Sunday, May 29, 2011

Letter to a client

Mike*, our foundation client and a dear friend, sent us a really bearish broker note as if John Hempton - a shortseller by inclination - needed to get more bearish. He was adjusting his portfolio accordingly. We won't be.

Here - with a few corrections and expansions - is my reply:

Dear Mike 
The bear case always sounds intellectually more convincing than the bull case. And it is in this broker note too. Intellectual sounding and convincing. 
But America is still an amazingly innovative country, humans are ingenious and most of the imbalances will sort themselves out. Big cap equities are cheap relative to almost all other assets (especially relative to small cap equities, cash and bonds and to many assets such as commercial property that require leverage). Cash yields almost minus 3 percent after inflation and less post tax.

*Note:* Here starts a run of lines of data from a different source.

O 3.737 4.37 6.335
Si 10.016 9.482 6.445
O 2.503 6.864 6.481
O 0.433 5.36 6.722
O 2.725 1.775 6.775
Si 6.63 6.561 6.884
Si 0.928 6.899 6.935
Si 3.577 5.791 7.081
O 5.041 6.431 7.172
Si 1.262 1.297 7.265
O 0.365 2.667 7.252
O 5.627 1.62 7.398
O 8.175 3.65 7.694
O 6.676 9.743 7.721
O 9.646 9.429 8.013
O 7.392 6.573 8.328
Si 6.426 0.661 8.456
O 2.892 5.455 8.512
O 0.65 7.372 8.49
O 1.536 0.612 8.694
O 7.923 1.244 8.719
Si 8.086 2.801 9.051
Si 10.21 8.513 9.22
O 9.461 5.394 9.712
Si 8.228 6.453 9.671
O 5.615 0.566 9.839
O 6.783 3.434 9.764
O 8.94 7.862 10.022
O 9.294 2.892 10.123
Si 3.229 4.984 10.067
Si 1.628 0.057 10.186
O 2.825 3.396 10.213
O 4.831 5.012 10.275
O 0.471 9.406 10.33
O 3.035 9.88 10.511
O 7.099 5.969 10.732
Si 6.255 4.549 10.782
Si 9.722 4.271 10.856
O 1.363 1.354 11.117
O 2.662 5.807 11.339
Si 5.972 0.281 11.408
Si 1.851 2.855 11.382
O 0.682 3.995 11.418
O 7.507 0.737 11.646
O 5.728 9.198 11.739
O 8.878 4.766 12.136
Bi 3.621 8.633 12.071
O 6.443 3.931 12.279
O 4.955 1.067 12.454
O 2.399 2.973 12.915
Bi 7.453 7.507 13.04
Si 7.785 4.192 13.211
Zr 8.556 0.913 13.335
O 0.127 1.096 13.468
Zr 2.321 5.268 13.457
O 8.371 9.42 13.637
O 2.402 9.916 13.553
O 2.529 7.234 13.848
O 8.65 3.014 13.912
Si 5.26 1.128 14.089
O 7.313 5.307 14.244
O 5.731 7.659 14.22
Zr 1.801 1.447 14.313
O 6.804 1.404 14.293
O 0.763 5.171 14.465
O 4.957 10.12 14.652
O 8.661 7.255 14.786
O 4.27 2.147 14.884
Hf 2.181 8.704 15.137
O 3.173 4.645 15.214
Si 5.427 8.758 15.366
O 9.011 0.633 15.505
Hf 8.874 9.113 15.586
O 0.785 2.623 15.685
O 0.331 8.782 15.891
O 2.405 0.159 16.015
Zr 9.209 2.615 15.969
O 4.012 8.246 16.071
Zr 8.149 5.77 16.174
O 6.793 8.981 16.263
O 7.408 3.754 16.388
Hf 1.363 4.602 16.41
Zr 4.46 3.578 16.506
O 9.81 4.642 16.49
O 1.604 6.594 17.053
O 8.91 7.656 17.259
O 2.803 3.122 17.372
O 4.321 5.43 17.579
O 6.887 6.124 17.636
Si 2.594 10.478 17.631
O 5.606 2.304 17.755
O 8.837 2.028 17.88
Hf 3.462 7.2 17.901
O 2.125 8.926 17.962
Hf 0.241 8.035 18.061
O 4.1 0.062 18.178
O 5.296 7.972 18.311
Hf 7.196 8.334 18.337
O 1.533 0.921 18.36
Hf 7.29 3.471 18.425
O 1.093 4.389 18.686
O 9.75 9.634 18.748
O 8.725 4.741 18.983
O 7.089 10.232 19.045
Hf 1.954 2.594 19.231
Hf 5.392 1.038 19.312
Hf 8.97 0.805 19.459
O 5.891 4.223 19.519
Hf 5.576 6.09 19.481
O 0.128 6.944 19.738
O 3.683 6.89 19.873
O 7.275 2.034 19.971
O 3.757 2.134 19.991
O 0.04 2.299 20.034
Hf 10.219 4.989 20.012
O 7.194 7.272 20.024
O 1.96 0.717 21.624
O 5.462 0.721 21.624
O 8.968 0.717 21.625
O 1.959 5.967 21.625
O 5.458 5.97 21.623
O 8.968 5.969 21.625
O 1.96 3.246 21.82
O 5.456 3.248 21.817
O 8.957 3.246 21.822
O 1.956 8.495 21.824
O 5.456 8.497 21.821
O 8.954 8.495 21.823
Hf 0.208 2.132 22.108
Hf 3.708 2.134 22.108
Hf 7.206 2.136 22.109
Hf 0.206 7.383 22.111
Hf 3.705 7.385 22.11
Hf 7.205 7.384 22.111
Hf 1.959 4.719 23.209
Hf 5.457 4.72 23.208
Hf 8.96 4.719 23.209
Hf 1.957 9.97 23.21
Hf 5.457 9.97 23.209
Hf 8.957 9.969 23.21
O 0.209 0.763 23.582
O 3.707 0.765 23.581
O 7.209 0.764 23.579
O 0.209 3.573 23.632
O 3.709 3.573 23.634
O 7.205 3.574 23.634
O 0.21 6.014 23.584
O 3.707 6.015 23.582
O 7.208 6.013 23.58
O 0.205 8.823 23.634
O 3.708 8.825 23.635
O 7.203 8.823 23.637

Bonds are scary as hell and yield minus 1% after tax and inflation. 
Big though difficult-to-run companies are at low teens multiples.  Great franchises are at mid-teens multiples.  Tesco (UK) which is a truly great franchise - is at a 14 PE ratio. And the Pound is historically cheap. WalMart and Target - both slightly less good franchises - are at 12 times. The difficult parts of Silicon Valley (eg HP) are well under 10 times PE ratios (and we feel no need to own that one). The less difficult parts of Silicon Valley (Google for instance) are at a high teens PE ratio once you take out the excess cash. We own that. 
Own equities.  Don't kid yourself.  Mega-cap equities are generationally cheap compared to other assets - and certainly compared to the cash/bond/levered asset complex. 
Just don't be blind about it. The places that there have been high returns (Asia, small caps, smaller resource companies) are riddled with fraud. Twenty five years of deregulation and the high levels of innovation mean we have high and rising levels of stock fraud. Fortunately there is much less fraud risk in mega-caps. 
Don't own Australia or the iron-ore-coal-steel complex. It has run too far and has been too easy to make money. Too many stupid/aggressive/greedy people are doing too much expansion. Some of these people are stupid - but they have made much more money than you or me so they must be right!
I can find dozens of reasons to be bearish - but I look at it dispassionately and I am bullish on big caps, and bullish on America. The problems will sort themselves out and the American exceptionalism (decent institutions, free enough markets and a willingness to take risks) will work their magic again. 
Anything that takes you out of real assets (businesses and property that generate real cash flow) and puts you into nominal assets is - with a ten year time-frame - a bad idea. (And why is your personal account any shorter dated than that?) 
Just don't get greedy by buying things you do not understand: you will be ripped off. The underlying fraud level is as high as I have ever seen it.
Oh, and we are also bullish on France and Germany. Old Europe has manufacturing and production power of enormous levels. (Remember what they produced to fight wars? Their productive capacity is very high and Americans have forgotten that. They do engineering as well as anybody. And Germany no longer has a restrictive monetary policy to crush its consumer market.) 
Also the French are in that lovely position of having convinced newly rich Asians that they are the arbiters of good taste. There are few higher ROE businesses. France has played Asia better than America.
We can see plenty of reasons to be bearish - but just the frauds makes our portfolio short enough. Indeed we are plenty short and likely to remain so until I can't find frauds with ease.
Beyond that, there is a lot of pessimism around. It has got to be time to be bullish. We certainly do not desire being 125 percent net long or hyper-aggressive like that - but we will take steps to become incrementally longer. We are if anything too short.



J


*Mike is not his real name.

PS. I want to stress again that my cheap mega-cap equities are relative to other things a rich guy might own - such as small cap equities, bonds, cash, commercial property or gold. There are ways cash could be a better investment - hard deflation. Long bonds are probably the best investment in that environment. I do not see that happening (though I did think it a possibility 18 months ago). Equities were generationally cheap in absolute terms March 2009. I was buying but nowhere near enough - and indeed we carried some losing shorts through the second six months of 2009.

26 comments:

Ross Thompson said...

Hi John,

I have discussed how equities may potentially provide better after tax real returns than cash and bonds on my blog. Please see:
http://thefallibleinvestor.com/

Michael R said...

"The problems will sort themselves out and the American exceptionalism (decent institutions, free enough markets and a willingness to take risks) will work their magic again."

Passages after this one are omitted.